Unlike exams in the college of Literature, Science and the Arts, during which professors and graduate student instructors patrol the room, authorities immediately leave the premises when Engineering exams are passed out.
Instructors leave because of the Honor Code that College of Engineering students have adhered to since 1915. At every exam students sign a pledge that says “I have neither given nor received aid on this examination, nor have I concealed any violation of the Honor Code.”
Violations of the code are not limited to peeking at answers on someone else”s test or copying homework. For some professors, violations include working together on homework assignments or getting help from anyone other than the class instructors.
Some students believe the College of Engineering is trying to “stunt their personal growth” and turn them into “hermits,” but Engineering Junior Ted Way said that”s not the case.
Currently, the Honor Code is undergoing minor changes to make it more relevant to students and easier to understand.
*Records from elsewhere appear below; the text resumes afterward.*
Simulation summary

amorphous tantalum aluminum oxide (Al/(Ta+Al) = 0.17) by r²SCAN+rVV10 (remark: a learned potential made the glass) => electronic dielectric constant 3.99, static dielectric constant 17.4
a-Si-Y-Al-O-N (cation ratio Si:Y:Al = 58:37:5, N/(N+O) = 0.44) by r²SCAN+rVV10 (remark: a learned potential made the glass) => electronic dielectric constant 3.77, static dielectric constant 13.0
amorphous Si53Mg39B8 oxynitride with 15% N by r²SCAN+rVV10 (remark: a learned potential made the glass) => electronic dielectric constant 2.68, static dielectric constant 7.05
amorphous Nb50Ta50 oxide by r²SCAN+rVV10 (remark: a learned potential made the glass) => electronic dielectric constant 4.47, static dielectric constant 24.4
a-Ge–Se–S (32 at.% Ge, 43 at.% Se and 25 at.% S) by r²SCAN+rVV10 (remark: a learned potential made the glass) => electronic dielectric constant 5.43, static dielectric constant 7.56
amorphous La69Zr31 oxide by r²SCAN+rVV10 (remark: a learned potential made the glass) => electronic dielectric constant 4.31, static dielectric constant 25.3
amorphous Si64B29Al7 oxynitride with 64% N by r²SCAN+rVV10 (remark: a learned potential made the glass) => electronic dielectric constant 3.33, static dielectric constant 6.53
amorphous Al55Ca26Si19 oxide by r²SCAN+rVV10 (remark: a learned potential made the glass) => electronic dielectric constant 2.72, static dielectric constant 9.15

## Sc₂TeS₂(010) [Immm, No. 71]
r²SCAN results
surface energy per unit area: 0.41 J/m²

## CdZnSi₂As₄ [I-4, No. 82]
HSE results
calculated minimum direct band gap: 1.69 eV
calculated electronic band gap Eg with SOC included: 1.61 eV

## LuScZrWRu4 [R3m], (0001) surface
r²SCAN results
surface energy per unit area: 2.22 J/m²

## Hf3Pt4 [R-3]
r²SCAN results
calculated density: 17.57 g/cm3
energy above the lowest-energy combination of other phases: 31 meV/atom
energy of cohesion: 7.15 eV/atom
density of states at the Fermi energy: 0.48 per eV per atom

## CuNbSe2 [P63mc]
r²SCAN+rVV10 results
formation energy per atom: -0.62 eV/atom

## Ga₈Al₇BiAs₁₆ [I-42m, No. 121]
HSE results
calculated density: 4.72 g/cm3
energy above the lowest-energy combination of other phases: 55 meV/atom

## LiP₃H₂ [Pna2₁, No. 33]
r²SCAN results
energy above the lowest-energy combination of other phases: 26 meV/atom

## Sr₂IrTaO₆(011) [P2₁/c, No. 14]
r²SCAN results
remark: may be polar
surface energy per unit area: 1.65 J/m²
Calculated properties

Task: estimate the hybrid DFT (HSE06) result for L12 PtAu3 in Pm-3m.
Answer: mean density of states in a window of roughly ±0.2 eV centred on EF 0.339 states/eV per atom and mean carrier speed at the Fermi energy 9.075 10⁵ m/s

Q: What does DFT (r2SCAN) give for the La-Au-Zn-Ga compound LaAuZnGa₂ in I-4m2, no. 119 (in the unit cell of LaCuZnGa₂)?
A: The mean density of states in a window of roughly ±0.2 eV centred on EF is 0.325 states/eV per atom, the free-carrier plasma energy averaged over all directions is 5.707 eV, the basal-plane Drude plasma energy ħω_p is 5.460 eV, the intraband plasma energy for polarisation parallel to the c axis is 6.173 eV, the orientationally averaged ρλ figure of merit is 13.40 10⁻¹⁶ Ω m² and the basal-plane resistivity scaling figure of merit (ρ0λ) is 14.87 10⁻¹⁶ Ω m².

Q: What does optB88-vdW give for the W-Mo compound WMo₂ in P-1, no. 2 ((010) biaxial strain, ε = +3%)?
A: The mean density of states in a window of roughly ±0.2 eV centred on EF is 0.622 states/eV per atom.

Task: estimate the r2SCAN+SOC result for the hafnium zinc nitride Hf₂ZnN in P6₃/mmc, no. 194.
Answer: mean density of states in a window of roughly ±0.2 eV centred on EF 0.364 states/eV per atom

Task: estimate the hybrid DFT (HSE06) result for the Ta-Au compound Ta₄Au in Fmmm, no. 69 ((010) biaxial strain, ε = -2%).
Answer: mean density of states in a window of roughly ±0.2 eV centred on EF 0.699 states/eV per atom, elastic strain energy 14.99 meV per atom and mean in-plane stress σ∥ (positive = tensile) -6.943 GPa

Q: What does optB88-vdW give for the aluminum tantalum germanide AlTaGe in P4/nmm, no. 129?
A: The mean density of states in a window of roughly ±0.2 eV centred on EF is 0.418 states/eV per atom.

Q: What does DFT (r2SCAN) give for NbIr in P4/mmm (+1.6% biaxial strain in the (110) plane)?
A: The mean density of states in a window of roughly ±0.2 eV centred on EF is 0.798 states/eV per atom, the mean carrier speed at the Fermi energy is 6.351 10⁵ m/s, the elastic strain energy is 7.350 meV per atom and the mean in-plane stress σ∥ (positive = tensile) is 4.262 GPa.

Q: What does DFT (LDA) give for the Y-Zr-Al compound Y₂ZrAl₆ in P6/mmm, no. 191?
A: The mean density of states in a window of roughly ±0.2 eV centred on EF is 0.334 states/eV per atom.

Task: estimate the SCAN result for WNbSi₂C₄ in P3m1, no. 156.
Answer: mean density of states in a window of roughly ±0.2 eV centred on EF 0.323 states/eV per atom

Task: estimate the HSE03 result for MoNiAl2 in Fm-3m (+3% biaxial strain in the (001) plane, other dimensions held).
Answer: mean density of states in a window of roughly ±0.2 eV centred on EF 0.745 states/eV per atom, mean carrier speed at the Fermi energy 4.536 10⁵ m/s and mean in-plane stress σ∥ (positive = tensile) 9.909 GPa

Task: estimate the DFT (PBEsol) result for the niobium tungsten tantalum carbide Nb₂WTaC₄ in Cm, no. 8.
Answer: mean density of states in a window of roughly ±0.2 eV centred on EF 0.645 states/eV per atom, G_Hill 161.8 GPa, isotropic Young's modulus in the Voigt–Reuss–Hill (VRH) scheme 415.0 GPa, Hill-averaged Poisson ratio 0.282, polycrystalline P-wave velocity 6.888 km/s and transverse wave speed cT in a polycrystalline solid 3.794 km/s

Q: What does SOGGA give for the barium strontium platinum germanide BaSrPt₂Ge₆ in Amm2, no. 38 (-1.5% strain along the [001] axis, no transverse cell relaxation)?
A: The mean density of states in a window of roughly ±0.2 eV centred on EF is 0.316 states/eV per atom.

“The Honor Code assures that students with an Engineering degree from the University are honorable and trustworthy persons,” Way said.
Way is president of the Honor Council, the student group that oversees the code, investigates accused violations and recommends verdicts and punishments to the Faculty Committee on Discipline.
“These are the principles we believe are important,” Way said. “You shouldn”t take credit for other people”s work.”
But other Engineering students see the Honor Code in a different light.
“The whole thing is crap,” said an Engineering sophomore who asked not to be identified. He was accused of violating the Honor Code when a classmate allegedly stole one of his programs.
After appearing before the Honor Council, the student was found guilty and was punished with 25 hours of community service and a record of the incident on his transcript.
“I thought it was really unfair because I was wrongly accused,” the student said. He also commented on the fact that the Honor Council is made up of peers of the accused.
“Usually if one of those students is your friend, that almost always gets you off the hook without even a slap on the wrist,” he said. “It ensures that all students are honest and trustworthy unless you have friends on the Honor Council.”
“What we do is only a recommendation,” Way said. The council takes extenuating circumstances such as death of a relative into account when judging cases, but does not discuss their decision in front of the accused student.
“We find a good 80 to 90 percent guilty,” Way added, since professors make most of the accusations.
Engineering students readily admit that the code is not always followed.
“You walk around the third floor of the media union Thursday night and you see it being broken all the time,” Way said, referring to students working on their homework together.